"I'm very disappointed."
"There was absolutely no shruthi."
"Please don't take this the wrong way. But if you can't sing, don't come here. You're causing trouble for yourself, trouble for us, and trouble for the viewers. Thanks."
A child gapes at the judges. The television channel dutifully plays mournful music as the camera focuses on the face of the mother of the child, sitting in the audience and crying. Taking a cue from her, the child, microphone still in hand, begins to tremble and sob as the music rises to a melodramatic crescendo.
As channels vie for TRPs, and reality shows feed off voyeuristic inclination, the concepts involved grow more daring and the prizes more enticing.
I remember a time when the prize winner of a televised singing contest would get a memento and a singing contract. But now, the bounty includes houses and cash up to fifty lakh rupees, in addition to a contract.
Children in middle-school are being offered a 'once-in-a-lifetime opportunity' to become professionals.
Sadly, no one reads the fine print - that out of a hundred contestants, ninety-nine will leave heartbroken. And the winner will lose his or her childhood.
Many of the young contestants may be so scarred by the stinging criticism they are exposed to at an
impressionable age, that they might stop pursuing the art they believed they excelled at.
The risk of this has increased with a change in the demeanour of the judges. The traditional formula of good cop, bad cop and lawyer seems to have been replaced by a possibly more exciting one - a harsh bench.
American Idol began with Simon-who-found-everything-absolutely-horrible, Paula-who-would-applaud-everything-and-take-on-Simon, and Randy-the-nice-guy-who-would-say-you-could-have-been-better.
But tune in to a vernacular channel, and you'll find three judges shaking their heads sorrowfully as the
contestant trails off.
Why are we turning our children into miniature adults? Are their parents vicariously sampling the limelight they themselves may have been denied? Or do we believe this is truly what children want - the chance to showcase their talents as early as they can?

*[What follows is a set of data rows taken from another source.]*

* melt-quenched amorphous InGaZnO4 (quench rate 270 K/ps), O atom (bonded to 2 In and 1 Ga; 2.95 Å from the defect) at an O vacancy holding two H (charge 0; as two H on metals; the missing O was bonded to 2 In and 2 Zn; nearest metals Zn at 1.8 Å, Zn at 2.0 Å, In at 2.2 Å, Ga at 3.4 Å and Ga at 3.5 Å): HSE06 on r2SCAN geometries (remark: such values missed their lab check; a learned potential made the glass; includes a lasting rearrangement of the glass) ¹⁷O quadrupole coupling C_Q (eQV_zz/h) 4.93 MHz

Simulation summary

| Compound | Space group | Case | Theory | Remark | Result | expt. |
|---|---|---|---|---|---|---|
| AgP2 | P2_1/c | (001) slab, 18.1 Å slab | HSE06@PBE | - | calculated electronic band gap 0.63 eV | - |
| rock-salt ZnO | Fm-3m | (110) slab, 9.0 Å slab | DFT (r2SCAN) | - | electron affinity χ 4.83 eV | ZnO (wurtzite, P63mc): electron affinity 4.35 eV |
| Ge | - | (001) slab, hydrogen-terminated film, 5.8 Å thick | DFT (PBE) | - | E_vac − E_VBM 5.15 eV | - |
| pyrite-type PdAs2 | - | (001) slab, 6.0 Å slab | PET-OMat-S (machine-learned potential) | - | surface formation energy 0.63 J/m^2 | - |
| Sn2SeTe | R-3m | (11-20) slab, 8.6 Å slab | DFT (PBE) | - | E_vac − E_VBM 4.49 eV | - |
| Ru2Pt | Immm | (001) surface, 8.2 Å film | DFT (PBE) | - | DOS within ~0.2 eV of EF 1.600 states/eV per atom | - |
| BaMn2Sb2 | I4/mmm | point defect La(Ba), sublattice concentration 1/5 | TPSS | doubtful | net spin magnetization integrated over the cell 0.350 μB; maximum local spin moment 3.628 μB | - |
| Ce2ZrO6 | P-3m1 | - | DFT (PBEsol) | - | unit-cell edge length a 3.758 Å; lattice constant c 9.085 Å; crystal density 6.988 g cm⁻³; average nearest-neighbour interatomic distance 2.243 Å; shortest interatomic distance 2.140 Å | - |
| Formula | Symmetry | Theory | Remark | Result |
|---|---|---|---|---|
| TiNbAu | P4/nmm | HSE06 hybrid DFT | without LO-TO splitting | highest Γ-point phonon frequency 258 cm⁻¹ |
| Sr2LaAgF8 | I4/mmm | HSE06 hybrid DFT | - | formation energy per atom -3.69 eV/atom |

In April 2010, the Andhra Pradesh State Human Rights Commission warned that it would stop shows that violated children's rights, such as reality dance shows, after an NGO complained that the dance sequences were 'obscene' and 'vulgar'.
However, the parents of contestants went up in arms, claiming the allegation was false.

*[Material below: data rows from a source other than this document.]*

Computed values

* orthorhombic PbGa2Te4 (Cccm): r2SCAN+rVV10 density 6.40 g/cm³, energy above competing phases 22 meV/atom, cohesive energy 3.14 eV/atom
* orthorhombic Ho2Ir2Al (Immm): r2SCAN density 12.45 g/cm³, energy above competing phases -24 meV/atom, states at Fermi level 0.43 per eV per atom
* AcHg2In (Cmcm): r2SCAN+rVV10 density 11.17 g/cm³, energy above competing phases 36 meV/atom, cohesive energy 2.51 eV/atom, states at Fermi level 0.50 per eV per atom
* NaTe2IO8 (C2/c): r2SCAN density 5.45 g/cm³, cohesive energy 3.38 eV/atom
* orthorhombic ThCu6Al6 (Immm): r2SCAN density 6.72 g/cm³, energy above competing phases 24 meV/atom, cohesive energy 4.26 eV/atom, states at Fermi level 0.27 per eV per atom
* monoclinic Ca2MnSnO6 (P21/c): r2SCAN+U density 5.12 g/cm³, energy above competing phases 24 meV/atom
* tetragonal CuInGeSe4 (I-4): r2SCAN+rVV10 density 5.35 g/cm³, energy above competing phases -4 meV/atom, cohesive energy 3.54 eV/atom
* monoclinic Zn2As2O7 (C2/m): r2SCAN density 4.98 g/cm³, energy above competing phases 14 meV/atom, cohesive energy 4.03 eV/atom
* tetragonal Mg4In2N (I41/amd): r2SCAN density 4.45 g/cm³, energy above competing phases 14 meV/atom, cohesive energy 2.75 eV/atom, states at Fermi level 0.13 per eV per atom
* trigonal TlTi3Te6 (P-3m1): r2SCAN density 6.43 g/cm³, energy above competing phases 16 meV/atom, cohesive energy 3.72 eV/atom, states at Fermi level 0.51 per eV per atom
* ScNb2O6 (P21/c): r2SCAN density 5.08 g/cm³, energy above competing phases 45 meV/atom, cohesive energy 6.88 eV/atom, states at Fermi level 0.33 per eV per atom
* orthorhombic ordered CuTe0.25S0.75 (Pmn21): r2SCAN+rVV10 density 5.33 g/cm³, energy above competing phases 40 meV/atom, cohesive energy 3.72 eV/atom, states at Fermi level 0.68 per eV per atom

Sc2PBr (P4/mmm) | LDA | volume: 17.5 Å³/atom
Cd2 S3 Se2 Zn3 (R3m) | PET-MAD-S 1.6 (machine-learned potential) (remark: without LO-TO splitting) | maximum zone-center phonon frequency (no LO-TO splitting): 339 cm-1
Co1 Ge1 Si1 (F-43m) | MS2 | E_f: -0.21 eV/atom
Al7 Nb1 Rh3 W1 (P312) | PBE | volumetric mass density: 7.024 g/cm^3 | average nearest-neighbour interatomic distance: 2.666 Å | a-axis lattice constant: 4.957 Å | lattice parameter c: 8.604 Å | ⟨dNN⟩ (Nb site, 12-fold coordination): 2.828 Å
Ir2 O8 Ru1 Ta1 (Cmm2) | PBE+U | average DOS within approximately ±0.4 eV of the Fermi level: 0.419 states/eV per atom | spin polarisation of the electronic states near the Fermi level: -4.75 % | largest atomic spin magnetic moment: 0.616 μB
PbMgZnN2 (P2/c) | PBE | volumetric mass density: 7.396 g/cm^3 | average nearest-neighbour interatomic distance: 2.238 Å | a-axis lattice constant: 6.589 Å | b-axis length: 7.151 Å | lattice parameter c: 6.193 Å | conventional unit-cell parameter β: 90.13 °
Mn3 N1 Rh1 (Pm-3m) | PBE (remark: doubtful) | volume: 10.7 Å³/atom
Al1 In1 N2 (Pmn21), ε_biax = +1.5% in the (001) plane | PET-MAD-S 1.6 (machine-learned potential) | strain energy: 6.102 meV atom⁻¹ | average in-plane normal stress (+ tensile, − compressive): 5.030 GPa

But you could flip through television channels on any afternoon, and find children re-enacting film song sequences in which the male and female lead woo each other. The costumes are usually smaller versions of the skimpy clothes the heroine wears in the original, and the dance steps ape the suggestive ones that get the ten-rupee-seats whistling in theatres.
Outside India, the genre of reality shows featuring children has gone a step beyond talent hunts.
UK-based Channel 4 telecast a four-part series Boys and Girls Alone, dubbed 'Kid Brother' by the media, in 2009. The show featured ten eight-to-twelve-year-olds of each sex, who would live in two villages, about half a mile apart. The show allows the parents to watch from the sidelines, and decide whether to intervene.
The fortnight saw the children being picked on, fighting over money, planning a coup, hunting animals and living with the opposite sex. Two pre-pubescent children managed to fall in 'love', and trick everyone else into believing they were 'just friends'.
Parents interpreted fights as leading to a resolution, where their offspring learnt to "respect each other's feelings and listen to those". But the channel received nearly two hundred complaints from viewers about the nature of the content.
How long before an Indian channel picks up that idea, and preys on the children's ability to draw viewership, in a country where child rights are barely recognised?
One wonders how many degrees separate these shows from child pornography. Are the viewers of these shows much less perverse? And what can one say of the parents who protest against a ban on shows that violate child rights?
At a time one of the biggest pop sensations on the planet is sixteen-year-old Justin Bieber, it often seems that youth is a component in the measure of one's success. But how many child stars do we know of who don't rue the fact that they didn't live a normal life?
Before putting our children in front of cameras, perhaps we should ask ourselves whether a shot at fame is worth the risk of a lifetime of low self-esteem.